Fooled By Randomness but Not Persuasion!
29th December 2009
You might have encountered either Fooled By Randomness or the even more popular Black Swan, both written by Nassim Nicholas Taleb. I just finished Randomness and see implications from this pop best seller for practical persuasion.
First, let me acknowledge my deeply felt dweebie nature and offer a professorial tut-tut about Taleb’s technical mastery: He’s got some problems that would require a serious rewrite if these books were intended for a research crowd. If you’re willing to throw yourself against those rocks, start with a search with the key term, “American Statistical Association.”
There. I feel better.
Now to the good stuff.
Randomness is a slippery concept that has Alice in Wonderland properties, meaning that it means what the writer wants it to mean depending upon the circumstance. Thus, randomness joins the blog pantheon of related concepts like Propaganda, Obscenity, and more lately, Strategic Communication. You need to watch not only the words, but the meanings up the writer’s other sleeve to remain unfooled.
There are two major meanings of randomness. The first is a highly technical procedural definition: Randomness is the selection of one object from a population in a way that does not effect the selection of any other object in the population. Random is not careless, haphazard, or whimsical. It is a well known process that is observable not only in how you do it, but in what it produces. Scientists use randomization as a crucial procedure when they select or assign as a means of equalizing samples of participants and materials and their interaction. Randomization is a fundamental element in science.
The second meaning of randomness comes closer to the street meaning: The mess of life. There’s a lot of randomness in the stock market (an area of huge concern in Taleb’s books), for example. In this sense random becomes synomymous with ignorance, error, and confusion. Randomness in this sense is a major concern for observational fields like economics, epidemiology, climate studies, evolution and others that share one commonality: You cannot randomly select or assign key features of the phenomena thereby bringing it under your control. This lack of control in observational studies always makes it easier to get “fooled by randomness.” However, and most oddly, you can use the known principles of randomness (see the first usage) as a means of understanding the mess of life.
Taleb rarely uses the term randomness in the first sense (an important procedure of scientific control) and almost always uses in that second sense of random as what we do not know in the mess of life. You need to keep that difference in mind because Taleb offers many good illustrations of how people think they know something about a large complex system (like public health, global warming, or financial markets) when all they are doing is reading the tea leaves.
With these two different uses of the term, randomness, now clear, let’s consider the persuasion implications. I see two.

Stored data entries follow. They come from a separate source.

{"compound": "Sc2SbAs", "space_group": "R-3m", "method": "GGA-PBEsol", "energy of formation [eV/atom]": -1.18}
{"compound": "Mg2NF", "space_group": "R-3m", "method": "PET-MAD-S 1.6 (machine-learned potential)", "energy of formation [eV/atom]": -1.96}
{"compound": "CdZn3Te4", "space_group": "P-4m2", "method": "GGA-PBEsol", "energy of formation [eV/atom]": -0.39}
{"compound": "Zn4STe3", "space_group": "Amm2", "method": "PET-OMat-S (machine-learned potential)", "energy of formation [eV/atom]": -0.51}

We ran PBEsol + Landauer transport on F at the Σ9 (221)[1-10] symmetric tilt grain boundary in fcc Cu (substituting for Cu, 2.61 solute atoms per nm²) (remark: the same calculation in r2SCAN missed its lab check on pure metals' clean boundaries) and found that its specific resistance added to the clean boundary's is 0.254 fΩ m², its specific resistance is 0.500 fΩ m², its mean electron reflection probability is 36.3 % and its Landauer conductance per area is 0.7265 ×10¹⁵ S/m². We ran r²SCAN + Landauer transport on an interstitial oxygen impurity at the 61.9° asymmetrical (1 -5 5)/(-7 -1 1) boundary (Σ = 17) in CoSi2 (fluorite structure) (site ranked 1 of 77 from the most stable by a learned potential, 0.99 solute atoms per nm²) (remark: this method missed its lab check on pure metals' clean boundaries; may depend on the cell's size; may not be converged) and found that its specific resistance added to the clean boundary's is 0.090 fΩ m², its specific resistance is 3.06 fΩ m², its mean electron reflection probability (incident from the (1 -5 5) grain) is 71.1 %, its mean electron reflection probability (incident from the (-7 -1 1) grain) is 70.7 % and its Landauer conductance per area is 0.2317 ×10¹⁵ S/m². When O at the Σ5(001) twist GB in fcc Rh (substituting for Rh, 1.38 solute atoms per nm²) is calculated with LAK + Landauer transport (remark: the same calculation in r2SCAN missed its lab check on pure metals' clean boundaries; the solute changed the boundary's structure; may not be converged), the specific resistance added to the clean boundary's is 0.050 fΩ m², the specific resistance is 0.426 fΩ m², the mean electron reflection probability is 50.5 % and the Landauer conductance per area is 1.187 ×10¹⁵ S/m². When NiAl (CsCl structure) Σ3 (112)[1-10] STGB containing S substituted for Ni (4.98 solute atoms per nm²) is calculated with PBEsol + Landauer transport (remark: the same calculation in r2SCAN missed its lab check on pure metals' clean boundaries; may not be converged), the specific resistance added to the clean boundary's is 1.41 fΩ m², the specific resistance is 1.69 fΩ m², the mean electron reflection probability is 64.0 % and the Landauer conductance per area is 0.3782 ×10¹⁵ S/m². We ran r²SCAN + Landauer transport on Cl segregated at the fcc Ir Σ5 (310)[001] symmetric tilt GB (substituting for Ir, 1.07 solute atoms per nm²) (remark: this method missed its lab check on pure metals' clean boundaries; may not be converged) and found that its specific resistance added to the clean boundary's is 0.003 fΩ m², its specific resistance is 0.792 fΩ m², its mean electron reflection probability is 61.8 % and its Landauer conductance per area is 0.7804 ×10¹⁵ S/m². When C at the Σ3 (111)[1-10] STGB of Mo (bcc) (interstitial, 2.91 solute atoms per nm²) is calculated with PBEsol + Landauer transport (remark: the same calculation in r2SCAN missed its lab check on pure metals' clean boundaries; may not be converged), the specific resistance added to the clean boundary's is 0.054 fΩ m², the specific resistance is 0.827 fΩ m², the mean electron reflection probability is 50.9 % and the Landauer conductance per area is 0.6153 ×10¹⁵ S/m². When O at the asymmetric 52.2° grain boundary (3 -4 0)/(2 -11 10) (Σ75) in CsCl-type RuAl (lowest arrangement found, 3.0 solute atoms per nm²) is calculated with LAK + Landauer transport (remark: the same calculation in r2SCAN missed its lab check on pure metals' clean boundaries), the specific resistance added to the clean boundary's is 0.285 fΩ m², the specific resistance is 1.70 fΩ m², the mean electron reflection probability (incident from the (3 -4 0) grain) is 69.6 %, the mean electron reflection probability (incident from the (2 -11 10) grain) is 69.8 % and the Landauer conductance per area is 0.4107 ×10¹⁵ S/m². When interstitial carbon in the asymmetric (-5 -3 4)/(-3 2 1) boundary with 31° misorientation in θ-phase CuAl2 (site ranked 31 of 95 from the most stable by a learned potential, 0.91 solute atoms per nm²) is calculated with LAK + Landauer transport (remark: the same calculation in r2SCAN missed its lab check on pure metals' clean boundaries), the specific resistance added to the clean boundary's is 0.142 fΩ m², the specific resistance is 1.18 fΩ m², the mean electron reflection probability (incident from the (-5 -3 4) grain) is 52.9 %, the mean electron reflection probability (incident from the (-3 2 1) grain) is 51.5 % and the Landauer conductance per area is 0.4440 ×10¹⁵ S/m². We ran r²SCAN + Landauer transport on an F atom in an interstitial site of the asymmetric 70° (10 -6 -4 1)/(8 -6 -2 -9) GB in hcp Ru (site ranked 1 of 79 from the most stable by a learned potential, 0.99 solute atoms per nm²) (remark: this method missed its lab check on pure metals' clean boundaries; the solute changed the boundary's structure) and found that its specific resistance added to the clean boundary's is 0.003 fΩ m², its specific resistance is 0.763 fΩ m², its mean electron reflection probability (incident from the (10 -6 -4 1) grain) is 51.7 %, its mean electron reflection probability (incident from the (8 -6 -2 -9) grain) is 57.5 % and its Landauer conductance per area is 0.7159 ×10¹⁵ S/m². When the L12 Al3Sc Σ5 (210)[001] symmetric tilt boundary with Ti replacing Sc (0.89 solute atoms per nm²) is calculated with LAK + Landauer transport (remark: the same calculation in r2SCAN missed its lab check on pure metals' clean boundaries; may not be converged), the specific resistance added to the clean boundary's is 0.010 fΩ m², the specific resistance is 1.57 fΩ m², the mean electron reflection probability is 47.4 % and the Landauer conductance per area is 0.3020 ×10¹⁵ S/m². We ran LAK + Landauer transport on Sn on the Si site at the (110) twin boundary in MnP-type NiSi (1.47 solute atoms per nm²) (remark: the same calculation in r2SCAN missed its lab check on pure metals' clean boundaries; may not be converged) and found that its specific resistance added to the clean boundary's is 0.12 fΩ m², its specific resistance is 1.31 fΩ m², its mean electron reflection probability is 44.0 % and its Landauer conductance per area is 0.3357 ×10¹⁵ S/m². We ran LAK + Landauer transport on B substituting for Si at the (131) twin boundary in C54 TiSi2 (2.74 solute atoms per nm², with a the shortest axis and c the longest) (remark: the same calculation in r2SCAN missed its lab check on pure metals' clean boundaries; may not be converged) and found that its specific resistance added to the clean boundary's is -0.060 fΩ m², its specific resistance is 1.85 fΩ m², its mean electron reflection probability is 53.7 % and its Landauer conductance per area is 0.2909 ×10¹⁵ S/m².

- orthorhombic V6Si5 [Ibam, no. 72]: DFT (r2SCAN) bulk modulus 178 GPa
- CON6 [Pnma]: r2SCAN+rVV10 energy above hull 607 meV/atom, cohesive energy 4.60 eV/atom, density 1.82 g/cm³
- Sr6Mn3FeO14 [Amm2]: r2SCAN+U nearest neighbours (Mn–O) 1.90 Å, nearest neighbours (Fe–O) 1.92 Å, nearest neighbours (Sr–O) 2.49 Å
- rhombohedral NaTlPb2Cl6 [R3, no. 146]: r2SCAN+rVV10 energy of formation -1.5 eV/atom
- tetragonal BaMgAgBi2 [I-4m2, no. 119]: r2SCAN+rVV10 permittivity at 633 nm (ε1) 7.3, permittivity at 633 nm (ε2) 9.8
- Nb3MnB7 [Cmcm]: DFT (r2SCAN) log moment slope with log volume 3.77, hydrostatic bulk modulus 277 GPa
- monoclinic SrLaAgTe3 [P21/m, no. 11]: r2SCAN+rVV10 mean Bader charge (Ag) 0.03 e, mean Bader charge (Sr) 1.50 e, mean Bader charge (La) 1.73 e, mean Bader charge (Te) -1.09 e
- CuCrS2 [R3m]: DFT (r2SCAN) bulk modulus 101 GPa
- orthorhombic Y3O2N [Pnma, no. 62]: DFT (r2SCAN) energy of formation -2.7 eV/atom
- rhombohedral FrPuF6 [R-3, no. 148]: DFT (r2SCAN) site moments (Pu) 2.65 μB
- monoclinic CrNb4C2S4 [P2/m, no. 10]: DFT (r2SCAN) mean Bader charge (Cr) 1.30 e, mean Bader charge (Nb) 1.68 e, mean Bader charge (C) -1.89 e, mean Bader charge (S) -1.06 e
- tetragonal Ba2Zn3Al4Si [P-4m2, no. 115]: DFT (r2SCAN) energy of formation -0.3 eV/atom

Simulation summary

crystal & space group & system & theory & remark & result \\
\hline
trigonal Ta5Cr & P-3m1 & - & SCAN & - & density of states within about 0.2 eV of the Fermi level 1.146 states/eV per atom \\
monoclinic SnSiGe2 & Pm & uniaxial ε_[010] = +2%, ε⊥ = 0 & DFT-r2SCAN & without LO-TO splitting & highest zone-center phonon 377 cm-1 \\
BaTiN2 & I-42d & - & GLLB-SC & - & electron effective mass 2.01 m_e \\
monoclinic Pb7Sn3 & C2/m & +1% biaxial strain parallel to (001) & DFT-r2SCAN & - & volume 30.4 Å³/atom \\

First, most of what I write about is based on persuasion research that uses randomness in that first sense. Researchers employ random selection and/or assignment as a means of controlling persuasion variables. While one can still get fooled by randomness in this way, replication tends to point out the failure very rapidly. That is, the first time I do an experiment, I may get bad lucky in my random selection or assignment and create biased outcomes that vary strictly as a function of my sampling or assignment and have nothing to do with the persuasion variable. However, the next time someone replicates the experiment (and they will), randomization effects are more likely to be obvious as later studies fail to replicate findings. Thus, the knowledge we generate about persuasion through this approach is more likely to be true (reliable, general, valid, useful) than research that never uses the approach.
Second, a lot of daily practical persuasion can be understood within Taleb’s point of view. Practical persuasion usually occurs in a large complex social system of many variables that have a lot of randomness in their interaction. We may get fooled by randomness when we achieve a desired outcome and think it was caused by our persuasion skill when it was really just a rare, unique, and chance combination of variables that no one understands and will probably never again recur. If you never carefully test your persuasion principles against the Rock of Randomization, you will almost always be Fooled by Randomness.
In either case, randomization and its uses illustrates my Rule:
There’s a difference between persuasion, and smoke and mirrors; with persuasion the illusion persists.